I am so happy that this video is now online. When I started 5000 Ways, “Money Worries” was one of the first missing videos I came across, breaking my heart. Last year the brilliant guys at NZ On Screen asked me for some suggestions of videos and this one was at the top of my list, and at last here it is.
OJ and Slave were very Auckland, and indeed their first video, “Positivity”, was shot around downtown Auckland. [You know what? It wasn’t – it was also shot in Wellington.] So it’s surprising to discover that “Money Worries” was very openly filmed in Wellington.
Much of the video is shot in and around Shed 21, one of the old wharf buildings on Wellington’s waterfront. It’s now been converted into cool loft apartments, but back in 1991 it was still a grotty old warehouse. But with its large stylish windows and brick walls, it was perfect to fill with old cars, dancers and Mikey Havoc in a phone box.
Mr Havoc provides guest vocals on the chorus (“Moneeeeeeeey! Moneeeeeeeeeey!”). He squirms and wriggles in the artfully placed phone box and old cars, suggesting neither are really able to contine his energy.
The video looks amazing. Directed by Matthew Palmer, it makes good use of the natural light, shooting the dancers in silhouette and capturing the physical energy of Otis and Mark.
The boys are also allowed out, with high-speed adventures as they travel around Lambton Quay, The Terrace and Featherston Street. And suddenly the Wellington location makes sense.

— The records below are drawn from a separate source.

At the ML-HSE06 level, WOBr$_4$ (I4) shows a refractive index of 2.35. According to ML-r2SCAN, ZnRh$_2$Ti (P4/mmm) has an absorption of a small sphere in water (700 to 1350 nm) of 3.39 μm²/μm³. At the ML-r²SCAN+U level, Ni$_2$As$_2$O$_7$ (C2/c) shows a largest atomic moment of 1.73 μB. According to ML-r2SCAN, Au$_7$Rh$_2$Sn$_3$ (R3) has an absorption of a small sphere in water (400 to 700 nm) of 15.7 μm²/μm³. According to ML-r2SCAN, MgLa$_4$ (I4/m) has an absorption of a small sphere in water (700 to 1350 nm) of 3.28 μm²/μm³. According to ML-r²SCAN+rVV10 shifted to the HSE06 gap, Bi$_3$SnCo$_4$In$_2$Nb$_4$K (I-42d) has a refractive index at long wavelengths of 4.38. According to ML-r2SCAN, K$_2$PtFeC$_6$N$_6$ (Fm-3m) has a distance to the next conduction band of its spin of 0.00 eV. According to ML-r2SCAN, Au$_6$Ti$_2$CrNa$_3$ (C2/m) has a resistivity times mean free path along best axis of 19.6 ×10⁻¹⁶ Ω m². According to ML-r2SCAN, HoTeO$_3$F (Cmc2$_1$) (300 K) has a four phonon percent of heat carrying phonons scattering of 13.7. At the ML-r2SCAN level, TaK$_2$PF$_{12}$ (C2/m) shows an electron mass (along c) of 18.3 m_e. According to ML-r²SCAN+U, Sr2MnDyO6 (P21/c) (remark: 4f moments left out) has a net magnetic moment of 0.267 μB/atom. According to ML-r2SCAN, Au2Ir (I4/mmm) has an interband ε2 (0.5 eV) of 74. At the ML-r2SCAN level, Mo$_2$Al$_{12}$Mg$_{14}$La (Cm) shows a net magnetic moment of 0.000 μB/atom. According to ML-r2SCAN, La2SiO4(CO3) (P-1) has an isochoric specific heat at 298 K of 0.435 J/(g K). According to ML-r²SCAN+SOC, Ca$_2$SbAsF$_4$ (Cmc2$_1$) has a valence spin splitting coefficient α of 0.1270 eV Å. At the ML-r²SCAN+U level, InAlSr$_2$O$_5$ (Fmmm) shows a hole mass (along c) of 1.19 m_e.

## BaTiO3–KxNa1−xNbO3 (x = 0.5) heterointerface, pseudomorphic on PbZr0.25Sn0.75O3(001)
an ML model of a dielectric-dependent hybrid with spin–orbit coupling results
remark: this method failed a lab check
hole barrier from the first layer into the second: 0.08 eV

## GeRb2S3 (Cmc2_1), interstitial Br
an ML model of the study of a defect (r²SCAN, against HSE06's band edges) results
remark: further charges may be stable
defect's formation energy in mid-gap, under the growth that favours it: 1.48 eV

Approximate values from a learned model for known or invented materials (not simulated directly).

- Al4ZnAs4Se [#160]: ML-r2SCAN meta-GGA maximum shear piezoelectric coefficient d 1.03 pC/N
- SnInAsS [#156]: ML-r2SCAN+rVV10 and r2SCAN maximum shear piezoelectric coefficient d 10.8 pC/N
- Ga7S10 [R32]: ML-r2SCAN meta-GGA maximum shear piezoelectric coefficient d 3.04 pC/N
- In2Zn2O5 [#160]: ML-r2SCAN meta-GGA maximum shear piezoelectric coefficient d 2.90 pC/N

Approximate values from a learned model for real and hypothetical materials:

| formula | theory | remark | dens. [g/cm^3] |
|---|---|---|---|
| amorphous Ta17.9Si7Hf5.5O69.7 | ML-r²SCAN+rVV10 | a learned potential made the glass | 6.56 |
| amorphous Zr22.5Ga9.7Nb2.4O65.5 | ML-r²SCAN+rVV10 | a learned potential made the glass | 5.37 |
| amorphous Ti57Hf28Al15 oxide | ML-r²SCAN+rVV10 | a learned potential made the glass | 5.57 |
| amorphous zirconium-niobium-copper-nitrogen (49 at.% Zr, 31 at.% Nb, 11 at.% Cu and 9 at.% N) | ML-r²SCAN | a learned potential made the glass | 7.21 |
| amorphous P27.8B3.1O58.7N10.4 | ML-r²SCAN+rVV10 | a learned potential made the glass | 2.55 |
| amorphous Al38.6Te1.2O60.2 | ML-r²SCAN+rVV10 | a learned potential made the glass | 3.32 |
| amorphous La37.5Al7.7O29.1N25.8 | ML-r²SCAN+rVV10 | a learned potential made the glass | 5.85 |
| amorphous arsenic-antimony-tellurium-sulfur (25 at.% As, 45 at.% Sb, 12 at.% Te and 18 at.% S) | ML-r²SCAN+rVV10 | a learned potential made the glass | 5.34 |
| amorphous Si24.1Ca16.8O47.3N11.8 | ML-r²SCAN+rVV10 | a learned potential made the glass | 2.82 |
| amorphous Mg41K26Al26Li7 oxide | ML-r²SCAN+rVV10 | a learned potential made the glass | 2.67 |
| amorphous Ta22.1La9O68.8 | ML-r²SCAN+rVV10 | a learned potential made the glass | 7.41 |
| amorphous antimony-tellurium-selenium (29 at.% Sb, 11 at.% Te and 60 at.% Se) | ML-r²SCAN+rVV10 | a learned potential made the glass | 5.20 |
| amorphous Al89La11 oxynitride with 20% N | ML-r²SCAN+rVV10 | a learned potential made the glass | 3.62 |
| amorphous Si32.7Na1.4O66 | ML-r²SCAN+rVV10 | a learned potential made the glass | 2.23 |
| amorphous In21.2Al18.8O60 | ML-r²SCAN+rVV10 | a learned potential made the glass | 5.30 |
| amorphous zirconium-arsenic-selenium (18 at.% Zr, 46 at.% As and 36 at.% Se) | ML-r²SCAN+rVV10 | a learned potential made the glass | 4.88 |
| amorphous Si79Sn14Ca7 oxide | ML-r²SCAN+rVV10 | a learned potential made the glass | 2.83 |
| amorphous Sc58Mg26Au16 oxynitride with 25% N | ML-r²SCAN+rVV10 | a learned potential made the glass | 4.77 |
| amorphous Mg16.7W16.7O66.7 | ML-r²SCAN+rVV10 | a learned potential made the glass | 5.35 |
| iron-gallium-silicon-boron glass (58 at.% Fe, 12 at.% Ga, 14 at.% Si and 16 at.% B) | ML-r²SCAN | a learned potential made the glass | 6.90 |
| amorphous germanium-antimony-tellurium-selenium (10 at.% Ge, 42 at.% Sb, 6 at.% Te and 42 at.% Se) | ML-r²SCAN+rVV10 | a learned potential made the glass | 5.34 |
| amorphous Nb16.5Hf7.8Ta3.9Ti1.8O70.1 | ML-r²SCAN+rVV10 | a learned potential made the glass | 5.79 |
| amorphous Mo79Ge21 oxide | ML-r²SCAN+rVV10 | a learned potential made the glass | 4.40 |
| amorphous Ta43Zr32Ti17Ge8 oxide | ML-r²SCAN+rVV10 | a learned potential made the glass | 6.25 |
| amorphous La29.3Ca18.8O30.1N21.8 | ML-r²SCAN+rVV10 | a learned potential made the glass | 4.99 |
| amorphous Ge32Sb16Te21S31 | ML-r²SCAN+rVV10 | a learned potential made the glass | 4.65 |
| iron-zirconium-boron glass (44 at.% Fe, 23 at.% Zr and 33 at.% B) | ML-r²SCAN | a learned potential made the glass | 6.75 |
| molybdenum-tungsten glass (58 at.% Mo and 42 at.% W) | ML-r²SCAN | a learned potential made the glass | 13.70 |
| amorphous Hf22.7Al9.4Ti2.8O65.1 | ML-r²SCAN+rVV10 | a learned potential made the glass | 7.74 |
| amorphous silver-silicon-phosphorus-tellurium (10 at.% Ag, 32 at.% Si, 49 at.% P and 9 at.% Te) | ML-r²SCAN+rVV10 | a learned potential made the glass | 4.01 |
| amorphous Ge28.8Mg6.8O64.4 | ML-r²SCAN+rVV10 | a learned potential made the glass | 3.95 |
| amorphous Hf22.8Y6.9Zr4.8O65.5 | ML-r²SCAN+rVV10 | a learned potential made the glass | 8.13 |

## ScZr$_2$P$_3$ (scandium zirconium phosphide) (space group Pnma, #62)
ML-r2SCAN results
heat of formation: -1.58 eV/atom

## Mn-Hf-Bi compound MnHfBi (space group P4/nmm, #129)
ML-r2SCAN results
heat of formation: -0.13 eV/atom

Compound & Symmetry & Case & Functional & Remark & Result \\
\hline
cubic Ru$_3$Nb & Pm$\bar{3}$m & ruthenium vacancy (v$_\text{Ru}$) diffusion, path: the easiest & ML-r²SCAN on a learned potential's paths & - & activation barrier for hopping 1.36 eV \\
cubic Ga$_3$ScO$_6$ & Ia$\bar{3}$ & - & ML-HSE06, on the structure from r²SCANh & - & electronic contribution to the relative permittivity at the HSE06 level 3.87 \\
P42/mnm MgF2(110) on I41/a BaWO4(001) & - & - & ML-r²SCAN+rVV10 & this method failed a lab check & W$_{sep}$ 0.77 J m-2 \\
SnSe2 & P21/c & (11-1) surface & ML-r²SCAN+D4 & - & IP 5.98 eV \\
tetragonal Mo$_2$N(001) with a hexagonal La$_{10}$Si$_8$O$_3$(10$\bar{1}$0) overlayer & - & - & ML-r²SCAN+rVV10 & this method failed a lab check & W$_{sep}$ 2.48 J m-2 \\
AlN/In$_{0.125}$Al$_{0.625}$Ga$_{0.25}$N heterojunction (substrate: ZnO(0001)) & - & - & ML-HSE06 + spin-orbit coupling & this method failed a lab check & ΔE$_c$ (In$_{0.125}$Al$_{0.625}$Ga$_{0.25}$N relative to AlN) -0.98 eV \\
hexagonal Co$_3$Al$_2$Sm$_9$Ca & P$\bar{6}$ & - & ML-r2SCAN & - & modulus of rigidity 20.6 GPa \\
AgGaSn2Bi4 & I-42m & - & ML-HSE06 & - & estimated band gap 0.00 eV \\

# Output of a DFT surrogate for possibly hypothetical materials

When Ba2Am(BO3)2 in No. 47 is calculated with ML-r2SCAN, from the Fermi surface, the ⟨ω_p⟩ is 0.39 eV.
When La9Tb3Th8Ge12 in No. 174 is calculated with ML-DFT (r2SCAN), the Drude plasma energy ħΩ_p is 1.83 eV.
We ran ML-r2SCAN+rVV10 on U3Ta6Pd6Se6S16 in No. 165 and found that its Drude plasma energy ħΩ_p is 0.92 eV.
We ran ML-DFT (r2SCAN) on Ti3Pt4Mg in No. 51 and found that its Drude plasma energy ħΩ_p is 3.29 eV.
When Ca2Al3P2Pd2 in No. 12 is calculated with ML-DFT (r2SCAN), the Drude plasma energy ħΩ_p is 3.40 eV.
When Ba2Ga4InAl3 in P-4m2 is calculated with ML-DFT (r2SCAN), the Drude plasma energy ħΩ_p is 3.91 eV.
When Pr23Os7Al4 in No. 186 is calculated with ML-r2SCAN, from the Fermi surface, the ⟨ω_p⟩ is 1.14 eV.
When NiTiS2 in No. 62 is calculated with ML-DFT (r2SCAN), the Drude plasma energy ħΩ_p is 0.66 eV.
When TlOs2O6 in No. 2 is calculated with ML-DFT (r2SCAN), the Drude plasma energy ħΩ_p is 1.36 eV.
When Ti8ZnSb2 in No. 12 is calculated with ML-DFT (r2SCAN), the Drude plasma energy ħΩ_p is 1.31 eV.
When Sr15Al15Pd16Au24 in P31m is calculated with ML-DFT (r2SCAN), the Drude plasma energy ħΩ_p is 3.19 eV.
When SrRhY in C2/m is calculated with ML-DFT (r2SCAN), the Drude plasma energy ħΩ_p is 2.62 eV.
We ran ML-DFT (r2SCAN) on ScIn2Zr4 in No. 166 and found that its Drude plasma energy ħΩ_p is 2.75 eV.
We ran ML-DFT (r2SCAN) on ZrIn2Mn3 in No. 20 and found that its Drude plasma energy ħΩ_p is 2.26 eV.
We ran ML-DFT (r2SCAN) on Y2Ag3Al5 in No. 72 and found that its Drude plasma energy ħΩ_p is 4.08 eV.
We ran ML-r2SCAN, from the Fermi surface on La3In4Sb3IrRh6 in I4mm and found that its ⟨ω_p⟩ is 2.99 eV.
We ran ML-DFT (r2SCAN) on TiHf6F in No. 38 and found that its Drude plasma energy ħΩ_p is 2.57 eV.
When Y3Ir4In7 in No. 12 is calculated with ML-DFT (r2SCAN), the Drude plasma energy ħΩ_p is 3.29 eV.
When Ta6AgAl2 in No. 189 is calculated with ML-DFT (r2SCAN), the Drude plasma energy ħΩ_p is 3.26 eV.
We ran ML-DFT (r2SCAN) on Sc2NbCo3 in P63/mmc and found that its Drude plasma energy ħΩ_p is 2.65 eV.
We ran ML-DFT (r2SCAN) on Fe2NiSn2RhAu10 in No. 119 and found that its Drude plasma energy ħΩ_p is 3.94 eV.
We ran ML-DFT (r2SCAN) on La8In in No. 12 and found that its Drude plasma energy ħΩ_p is 2.49 eV.
We ran ML-DFT (r2SCAN) on WAg9S2 in P4/mmm and found that its Drude plasma energy ħΩ_p is 3.70 eV.
When Ni2CuSi4 in R-3m is calculated with ML-DFT (r2SCAN), the Drude plasma energy ħΩ_p is 6.24 eV.
We ran ML-DFT (r2SCAN) on Ca2Pd3GeGa4 in P2/m and found that its Drude plasma energy ħΩ_p is 4.75 eV.
When GaNiZnAl in No. 141 is calculated with ML-DFT (r2SCAN), the Drude plasma energy ħΩ_p is 6.09 eV.
We ran ML-DFT (r2SCAN) on La2MnAg4Ga3 in No. 115 and found that its Drude plasma energy ħΩ_p is 3.26 eV.
We ran ML-DFT (r2SCAN) on Ba4AsGa in No. 164 and found that its Drude plasma energy ħΩ_p is 1.23 eV.
When Y3Pt4Sn4 in Immm is calculated with ML-DFT (r2SCAN), the Drude plasma energy ħΩ_p is 3.42 eV.
When Ba3Zn2Sn7 in Cmmm is calculated with ML-DFT (r2SCAN), the Drude plasma energy ħΩ_p is 3.83 eV.
When Y3Ta2O6 in No. 139 is calculated with ML-DFT (r2SCAN), the Drude plasma energy ħΩ_p is 3.06 eV.
We ran ML-DFT (r2SCAN) on Ti7C6N in Immm and found that its Drude plasma energy ħΩ_p is 4.26 eV.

| Crystal | Space group | Case | Theory | Remark | Result |
|---|---|---|---|---|---|
| a-Ag₇₁B₁₈S₁₁ | - | - | ML-r2SCAN+rVV10 | a learned potential made the glass | energy of formation ΔEf 0.10 eV atom⁻¹ |
| a-Pt₂₇Sb₃₂Se₄₁ | - | - | an ML model of a learned potential | - | density (d) 5.37 g/cm3 |
| La₅Al₂Bi intermetallic | #140 | (001) facet | ML-r2SCAN+rVV10 | - | workfunction 3.33 eV |
| Na7LiCa6La2Co2 | Cmmm | - | ML-r2SCAN | - | formation energy per atom 0.05 eV atom⁻¹ |
| potassium sodium beryllium phosphide (K₂Na₂BeP₂) | #12 | temperature: 300 | ML-r2SCAN | - | isotope-pure κph at T = 300 K, averaged over directions (BTE, r2SCAN) 2.06 W/m·K |
| C₅H₉N₂NaO₆(011) surface | #2 | - | ML-r2SCAN | - | E_vac − E_VBM 6.03 eV |
| NbSn₂/ZnSe(001) stack | - | - | ML-r2SCAN | - | interfacial energy 0.72 J/m^2 |
| nickel copper antimonide (Ni₆Cu₅Sb) | #10 | - | ML-PBEsol | - | electrical resistivity at 300 K 6.8 μΩ-cm |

# A fitted model's guesses for materials that may not exist (not calculations)

Calculations on Li on the Ca site (LiCa) in CaIn2S4 (No. 70) with ML-r2SCAN+rVV10 with HSE06 band edges (remark: further charges may be stable) yield an acceptor ionization energy (0/−) of 0.54 eV.
With ML-HSE06, we obtain for P on the Si site (PSi) in Sc2Se7Si2 (No. 12) (remark: further charges may be stable) an acceptor ionization energy (0/−) of 1.58 eV.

Learned estimates of DFT results for possibly hypothetical materials (not first-principles results).

VMgCsO4 (#62), neutral O vacancy, O-rich; ML-r2SCAN; formation energy: 5.5 eV
Nb5Ti3Ra2O13 (#123), neutral O vacancy, O-rich; ML-r2SCAN; formation energy: 5.9 eV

Learned estimates of DFT results for known or invented materials (not first-principles results):

Compound, Symmetry, Case, Theory, Result
La3CeO6, F-43m, -, ML-r2SCAN+U shifted to the HSE06 gap, Abbe number 30.1
tetragonal In4SnGePt5Rh5, I4/mmm, -, ML-r²SCAN, interband ε2 (0.5 eV) 47
trigonal Ca3Ni5O8, P3m1, temp. 300 K, ML-r2SCAN+U, heat capacity weighted anharmonic linewidth percent of frequency 2.47
LiCoF4, Cmmm, -, ML-r2SCAN+U, estimated least direct gap slope with log volume 0.14 eV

Neural-network predictions (not calculations).

With ML-r2SCAN, we obtain for YCoNiSn intermetallic in F-43m a formation energy from the elements of -0.32 eV per atom.
With ML-r2SCAN+rVV10, we obtain for amorphous Mg92O8 at 2.335 g/cm³ (remark: a learned potential made the glass) a formation energy per atom of -0.18 eV per atom.
With ML-r2SCAN, we obtain for non-crystalline Nb27W73 (remark: a learned potential made the glass; the modulus is about 15% above a fully relaxed glass's) a modulus of elasticity in tension of 191 GPa.
Calculations on ScTa3Cu12Te4Se9O3 in P21/m with ML-r2SCAN (remark: without LO-TO splitting) yield a maximum zone-center phonon frequency (no LO-TO splitting) of 623 cm⁻¹.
Approximate values from a learned model for real and hypothetical materials (not calculations)

With ML-r²SCAN, we obtain for the (11-20) surface plane of Tl5PbSi3 (space group R3m, #160) a γ_surf of 0.3 J m⁻².
With ML-r²SCAN, we obtain for the (001) surface of AgAlPtS4 (space group P4122) a γ_surf of 0.7 J m⁻².
Calculations on the (112) surface plane of Ti2MoS3 (space group Immm, #71) with ML-r²SCAN yield a γ_surf of 0.7 J m⁻².
With ML-r2SCAN+rVV10, we obtain for the (021) surface plane of SrZnF4 (space group Cmc21, #36) a γ_surf of 0.7 J m⁻².
Calculations on the (110) surface plane of Ba4As2S (space group I-42d, #122) with ML-r2SCAN+rVV10 yield a γ_surf of 0.7 J m⁻².
Calculations on the (211) surface plane of TiBe7Fe2Si2 (space group P4/mmm, #123) with ML-r2SCAN+rVV10 yield a γ_surf of 2.3 J m⁻².
Calculations on the (110) surface of Rb2Mg3Te4 (space group Ibam) with ML-r²SCAN yield a γ_surf of 0.3 J m⁻².
Calculations on the (31-1) surface plane of Ti2Fe (space group C2/m, #12) with ML-r²SCAN yield a γ_surf of 2.1 J m⁻².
Properties predicted by machine learning for known or invented materials (not first-principles results)

Hf3ZnN (Cmcm) | ML-DFT-PBEsol | estimated band gap: 0.0 eV
Y5TaAg4 (P4/mmm) | ML-DFT (r2SCAN) | plasma frequency: 3.7 eV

LaOsRuSi2 [I-4m2] by ML-r2SCAN → heat of formation -0.83 eV atom⁻¹
a-B0.7Sm0.3O1.29N0.14/GaAs by ML-r²SCAN with hybrid band edges (remark: a learned potential made the glass; this method failed a lab check; 4f levels left out) → electron injection barrier 2.96 eV
monoclinic BaW2O2(P2O7)2 [P21/c, No. 14] by ML-r²SCAN+U → heat of formation -2.54 eV atom⁻¹
Ti2AlC (0001)/cubic ZnS (110) contact by ML-r²SCAN+rVV10 with HSE06 band edges (remark: this method failed a lab check) → n-type Schottky barrier height 0.74 eV
monoclinic CuAsSe2 [P21/m, No. 11] by an ML model of an optimally tuned hybrid with spin-orbit coupling → estimated bandgap energy 0.67 eV
cubic ScCoRuAl(210) [F-43m, No. 216] by ML-r2SCAN → work function Φ 3.77 eV
Ag (111)/AlP (110) contact by ML-r²SCAN+rVV10 with HSE06 band edges (remark: this method failed a lab check) → n-type Schottky barrier height 0.83 eV
interface of KNbO3 with BaZrxTi1−xO3 (x = 0.75) grown on BaZr0.75Ti0.25O3(001) by an ML model of a dielectric-dependent hybrid+SOC (remark: this method failed a lab check) → conduction-band offset (second layer minus the first layer) 1.16 eV
1L-WS2 contacted by Hf (0001) by ML-r²SCAN+rVV10 → unrelaxed W_sep 2.57 J/m²
NaSc4N3 [R-3m] by ML-r2SCAN → G 41.7 GPa
LiSrSb [Pnma], (210) surface, from the bulk band edges by ML-HSE06 → E_vac − E_VBM 3.95 eV
orthorhombic CuBS2 [Pca21, No. 29], Ru(i) defect by an ML model of the study of a defect (r²SCAN+rVV10, against HSE06's band edges) (remark: further charges may be stable) → mid-gap defect formation energy in the most favourable chemical-potential limit 4.57 eV
AuSb2 on a Ga2AsSb (110) substrate by ML-r2SCAN → specific interfacial energy 0.55 J/m²
interface of AlxGa1−xSb (x = 0.3125) with AlAs1−xSbx (x = 0.75) grown on GaSb(001) by ML-HSE06+SOC (remark: this method failed a lab check) → valence-band offset (first layer minus the second layer) 0.41 eV
1L-HfS2 contacted by Ti (10-11) by ML-r²SCAN+rVV10 with HSE06 band edges (remark: this method failed a lab check) → n-type Schottky barrier height 0.54 eV
hexagonal CaZnGe [P63/mmc, No. 194], V(Ca) migration, path: the easiest by ML-r²SCAN on a learned potential's paths → activation barrier for hopping 1.41 eV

This is not the cool Wellington of today. The Absolutely Positively Wellington campaign was in its very early stages. Wellington was still a dull grey town of bureaucrats and businessmen. Here were two young Auckland guys rapping about being poor, surrounded by the high-rise offices of some of the richest and/or most powerful people in New Zealand.
The video takes the ambition of the song and amplifies it. These guys aren’t going to be penniless forever, and when they do get money, it will be on their terms. The old warehouses were soon to become cool apartments, Wellington’s grey reputation was about to be washed away by a vibrant new image, and these two guys were about to make their mark on the world of New Zealand pop culture. Yeah, something like that.
I really like this video. Coming from the first full funding round, it seems exactly the sort of video that the NZ On Air funding was designed to help out with.